#### What you have to do
In the material below, find every line containing the string "Task" and return it.
Source data below:
{"compound": "Al1 Ga1 In1 P3", "space_group": "No. 9", "system": "(010) surface plane, 5.9 Å film", "method": "PBEsol", "surface energy per unit area [J m⁻²]": 0.93}
{"compound": "Cu1 Pt2", "space_group": "No. 63", "system": "(001) surface plane, 3.9 Å film", "method": "rMS-RPBEl", "remark": "doubtful: it includes the strain energy of another functional's geometry", "surface energy per unit area [J m⁻²]": 2.04}
{"compound": "ordered Cd0.6Zn0.4S", "space_group": "No. 5", "system": "(100) surface plane, 4.5 Å film", "method": "PBEsol", "surface energy per unit area [J m⁻²]": 0.70}
{"compound": "pyrite-type MgO2", "system": "(110) surface plane, 6.8 Å film", "method": "r2SCAN+D3(BJ)-ATM", "surface energy per unit area [J m⁻²]": 2.12}
{"compound": "Ag1 Al2 Cu1 S4", "space_group": "No. 121", "system": "(100) surface plane, 8.0 Å film", "method": "PET-MAD-S 1.6+D3(BJ) (machine-learned potential)", "surface energy per unit area [J m⁻²]": 1.43}
{"compound": "Au1 Ga3 Sc4", "space_group": "No. 123", "system": "(110) surface plane, 11.8 Å film", "method": "HSE06", "remark": "doubtful: it includes the strain energy of another functional's geometry", "surface energy per unit area [J m⁻²]": 1.20}
{"compound": "Ru2 Si2 Yb1", "space_group": "No. 139", "system": "(100) surface plane, 8.3 Å film", "method": "r²SCAN", "surface energy per unit area [J m⁻²]": 2.22}
{"compound": "Al1 Ba1 Cu2", "space_group": "No. 166", "system": "(11-20) surface plane, 12.8 Å film", "method": "r²SCAN", "surface energy per unit area [J m⁻²]": 0.92}
{"compound": "As1 Au1 Te1", "space_group": "No. 2", "system": "(100) surface plane, 11.8 Å film", "method": "HSE06", "remark": "doubtful: it includes the strain energy of another functional's geometry", "surface energy per unit area [J m⁻²]": 0.28}
{"compound": "Mg5 Pt2", "space_group": "No. 15", "system": "(001) surface plane, 3.7 Å film", "method": "PBEsol", "surface energy per unit area [J m⁻²]": 1.11}
{"compound": "Y3Te2S2", "space_group": "C2/m", "system": "(001) surface, 21.5 Å film", "method": "HSE06", "remark": "doubtful: it includes the strain energy of another functional's geometry", "surface energy per unit area [J m⁻²]": 0.35}
{"compound": "Cr2 Rh3 Zn1", "space_group": "No. 123", "system": "(101) surface plane, 11.3 Å film", "method": "optB86b-vdW", "remark": "doubtful: it includes the strain energy of another functional's geometry", "surface energy per unit area [J m⁻²]": 2.26}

{"formula": "RuRhGa2", "sg": "Fm-3m", "xc": "r²SCAN", "ΔE for Ga(s) release [eV/atom]": 0.78}
{"formula": "RhPtGa", "sg": "Pnma", "xc": "r²SCAN", "ΔE for Ga(s) release [eV/atom]": 1.52}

| Compound | Symmetry | System | Theory | Remark | Result | lab value |
|---|---|---|---|---|---|---|
| In<sub>3</sub>LaPt | No. 107 | -1% isotropic strain within the (001) plane | r2SCAN meta-GGA | without LO-TO splitting | top optical phonon 187 cm⁻¹ | - |
| C<sub>2</sub>MoSi | No. 160 | - | DFT (PBEsol) | - | elastic constant C13 121.5 GPa; elastic constant C33 435.8 GPa; elastic constant C44 74.11 GPa; Poisson's ratio (Hill average) 0.307; longitudinal speed of sound in a polycrystal 8.152 km/s; transverse speed of sound in a polycrystal 4.304 km/s | - |
| AsBi<sub>2</sub>Sb<sub>5</sub>Ti<sub>4</sub> | No. 38 | +2.4% isotropic strain within the (010) plane | DFT (PBEsol) | - | density of states within about 0.4 eV of the Fermi level 0.480 states/eV per atom; energy relative to the unstrained cell 13.84 meV/atom; mean in-plane stress, positive in tension 4.154 GPa | - |
| wurtzite CdS | No. 186 | uniaxial strain ε = -1% along [0001] | DFT (PBEsol) | without LO-TO splitting | top optical phonon 297 cm⁻¹ | CdS (F-43m): highest zone-centre phonon = 246 cm⁻¹ (film, 4.1 nm, 100 K, in situ resonant Raman) |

Task: estimate the PET-OMAD-S (machine-learned potential) result for ordered MgPt2Al0.5Ga1.5 (No. 42).
Answer: volume 17 Å³/atom

Task: estimate the HSE06 result for PbSnLa4Ge4 (No. 83).
Answer: computed band gap 0.0 eV

Task: estimate the rVV10 result for SbS (No. 164) ((0001) in-plane biaxial strain of +1%).
Answer: volume 27 Å³/atom

Task: estimate the DD-RSH-CAM result for COSe (No. 160).
Answer: computed band gap 7.1 eV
End of Source data.
#### Solved problem
Task: estimate the PET-OMAD-S (machine-learned potential) result for ordered MgPt2Al0.5Ga1.5 (No. 42).
Task: estimate the HSE06 result for PbSnLa4Ge4 (No. 83).
Task: estimate the rVV10 result for SbS (No. 164) ((0001) in-plane biaxial strain of +1%).
Task: estimate the DD-RSH-CAM result for COSe (No. 160).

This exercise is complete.